Developer Tools

llama.cpp b9411 adds DeepSeek V3.2 with sparse attention

Open-source inference engine now supports DeepSeek's 685B model with DSA and NVFP4.

Deep Dive

The latest release of llama.cpp (tag b9411) from ggml-org introduces native support for DeepSeek V3.2, the 685B-parameter sparse mixture-of-experts model. This update includes a generic implementation of DeepSeek Sparse Attention (DSA), which leverages a lightning indexer to efficiently compute attention over sparse token patterns. The release also adds support for NVFP4 (NVIDIA FP4 quantization), enabling lower-bit inference on compatible hardware, and includes memory refactoring to separate the KV cache and DSA cache for better performance.

With 114,000 stars and 18,900 forks, llama.cpp remains the go-to framework for running large language models locally. This update specifically targets users who need to run DeepSeek V3.2 on Apple Silicon, Linux, or Windows machines (CPU, CUDA, Vulkan, ROCm). The DSA implementation reduces computational overhead for long-context inference, making it feasible to run 685B parameter models on high-end consumer GPUs.

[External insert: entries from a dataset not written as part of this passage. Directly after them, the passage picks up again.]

crystal; space group; system; functional; remark; result; experimental value
trigonal YLuO3; P3m1; -; MACE-MPA-0 (machine-learned potential); -; mean atomic volume 13.3 Å3/atom; -
rhombohedral AlYN2; R3m; -; DFT-PBEsol; -; directional harmonic mean hole mass ⟨1/mh*⟩⁻¹ 2.305 mₑ; -
WC-type TaC; -; -; DFT-PBE; -; mean atomic volume 11.6 Å3/atom; TaC (Fm-3m): volume 11.04 Å³/atom (diffraction)
tetragonal GeSi2; I-4m2; +0.5% biaxial strain in the (001) plane; DFT-PBEsol; -; lowest ω_opt(Γ) (< 0 if imaginary) 93.46 cm⁻¹; -
cubic ThB6; Pm-3m; -0.8% biaxial strain in the (001) plane; DFT-PBEsol; -; mean atomic volume 9.6 Å3/atom; unstrained ThB6 (Pm-3m): volume 9.94 Å³/atom (diffraction)
cubic Ni2SiO4; Fd-3m; no spin; DFT-PBE; -; mean atomic volume 9.5 Å3/atom; Ni2SiO4 (Fd-3m): volume 9.30 Å³/atom (296 K, diffraction)
tetragonal ordered Sr0.5Ca0.5ZrO3; P4/mmm; -; DFT-PBEsol; doubtful: it includes the strain energy of another functional's geometry; enthalpy of formation -3.37 eV atom⁻¹; -
TiN; -; -; rSCAN; -; "N(E) within ~0.2 eV of EF 0.409 states/eV per atom; avg. Fermi velocity vF 7.279 10⁵ m/s"; -
4H-Cu; -; -; DFT-PBEsol; -; "N(E) within ~0.2 eV of EF 0.309 states/eV per atom; GH 57.19 GPa; polycrystalline Young's modulus (Hill) 153.9 GPa; second-order elastic constant C11 256.6 GPa; second-order elastic constant C12 148.5 GPa; second-order elastic constant C13 99.71 GPa"; Cu (fcc, Fm-3m): shear modulus 46 GPa, Young's modulus 130 GPa
monoclinic ordered GaAs0.25P0.25Sb0.5; Pm; -; DFT-PBE; doubtful; "GH 35.23 GPa; polycrystalline Young's modulus (Hill) 86.87 GPa; Poisson's ratio νH in the Hill approximation 0.233; hardness (Vickers, empirical estimate) 5.319 GPa; vL (polycrystal) 4.484 km s⁻¹; S-wave velocity of the polycrystalline material 2.646 km s⁻¹"; -
trigonal NbS2; P-3m1; +3% biaxial strain in the (0001) plane; GFN1-xTB (tight binding); -; calculated Eg 0.00 eV; unstrained NbS2 (2H, P63/mmc): band gap 0 eV (a metal, no gap)
monoclinic V2Cs4S5; Cm; -2.4% biaxial strain in the (010) plane; PET-OMat-S (machine-learned potential); -; mean atomic volume 42.1 Å3/atom; -
trigonal B2AlSb3; P3m1; -; DFT-PBE; without LO-TO splitting; highest Γ-point phonon frequency 568 cm⁻¹; -
monoclinic Zr2HfCo6Si6; C2/m; -1.5% uniaxial strain along [100]; DFT-PBE; -; "N(E) within ~0.4 eV of EF 0.599 states/eV per atom; strain energy 2.670 meV/atom; uniaxial stress (+ tensile, − compressive) -4.009 GPa"; -
rhombohedral SnBaCl4; R-3m; -; rev-vdW-DF2; -; mean atomic volume 29.9 Å3/atom; -
trigonal ordered Hf0.5Zr0.5N; P3m1; -; DFT-PBEsol; -; enthalpy of formation -1.97 eV atom⁻¹; -
rhombohedral ordered Na0.5Li0.5NbO3; R3; +2% biaxial strain in the (0001) plane; CHGNet 0.3.0 (machine-learned potential); -; mean atomic volume 12.4 Å3/atom; -
tetragonal VTa2C3; I4/mmm; +0.75% biaxial strain in the (001) plane; DFT-PBE; -; mean atomic volume 10.7 Å3/atom; -
Mg3Ag4In; R-3m; +1% biaxial strain in the (0001) plane; DFT (r2SCAN); -; "N(E) within ~0.2 eV of EF 0.242 states/eV per atom; strain energy 1.954 meV/atom; average in-plane normal stress (+ tensile, − compressive) 1.665 GPa"; -
MgSiN2; P3m1; -; DFT (LDA); -; bulk modulus K 161 GPa; MgSiN2 (Pna21): bulk modulus 184 GPa (powder)
rhombohedral Nb2Ta2C3Si; R3m; -0.75% uniaxial strain along [0001]; DFT (LDA); -; "a 3.112 angstrom; c-axis lattice parameter 35.12 angstrom; density ρ 10.35 g cm⁻³; mean nearest-neighbour distance 2.242 angstrom; shortest bond length from Si to its first coordination sphere 2.764 angstrom; distance from Si to its farthest first-shell neighbor 3.112 angstrom"; -
cubic Bi; Fm-3m; -; DFT-PBEsol; -; "density ρ 11.48 g cm⁻³; mean nearest-neighbour distance 3.496 angstrom; a 4.945 angstrom; average nearest-neighbor distance at the 12-coordinate Bi site 3.496 angstrom"; Bi (rhombohedral, R-3m): density 9.78 g/cm³ (293 K)
Na2Li2TeSe; R3m; -; DFT-PBEsol; -; "GH 10.07 GPa; polycrystalline Young's modulus (Hill) 26.74 GPa; second-order elastic constant C11 37.32 GPa; second-order elastic constant C12 20.87 GPa; second-order elastic constant C13 18.88 GPa"; -
BAl3N4; Pmm2; -; DFT-PBE; -; "density ρ 3.259 g cm⁻³; mean nearest-neighbour distance 1.748 angstrom; a 2.978 angstrom; b-axis length 5.978 angstrom; c-axis lattice parameter 4.229 angstrom; average nearest-neighbor distance at the 4-coordinate B site 1.674 angstrom"; -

The release also includes various cleanup and optimization commits, ensuring stability across macOS, iOS, Linux, and Windows builds.

Key Points
  • llama.cpp b9411 adds generic DeepSeek Sparse Attention (DSA) with lightning indexer for efficient long-context inference.
  • New support for DeepSeek V3.2 model family and NVFP4 quantization for reduced memory footprint.
  • Memory refactoring separates KV cache and DSA cache, improving performance on Apple Silicon and CUDA GPUs.

Why It Matters

Enables local, high-performance inference of 685B sparse models on consumer hardware, democratizing advanced AI.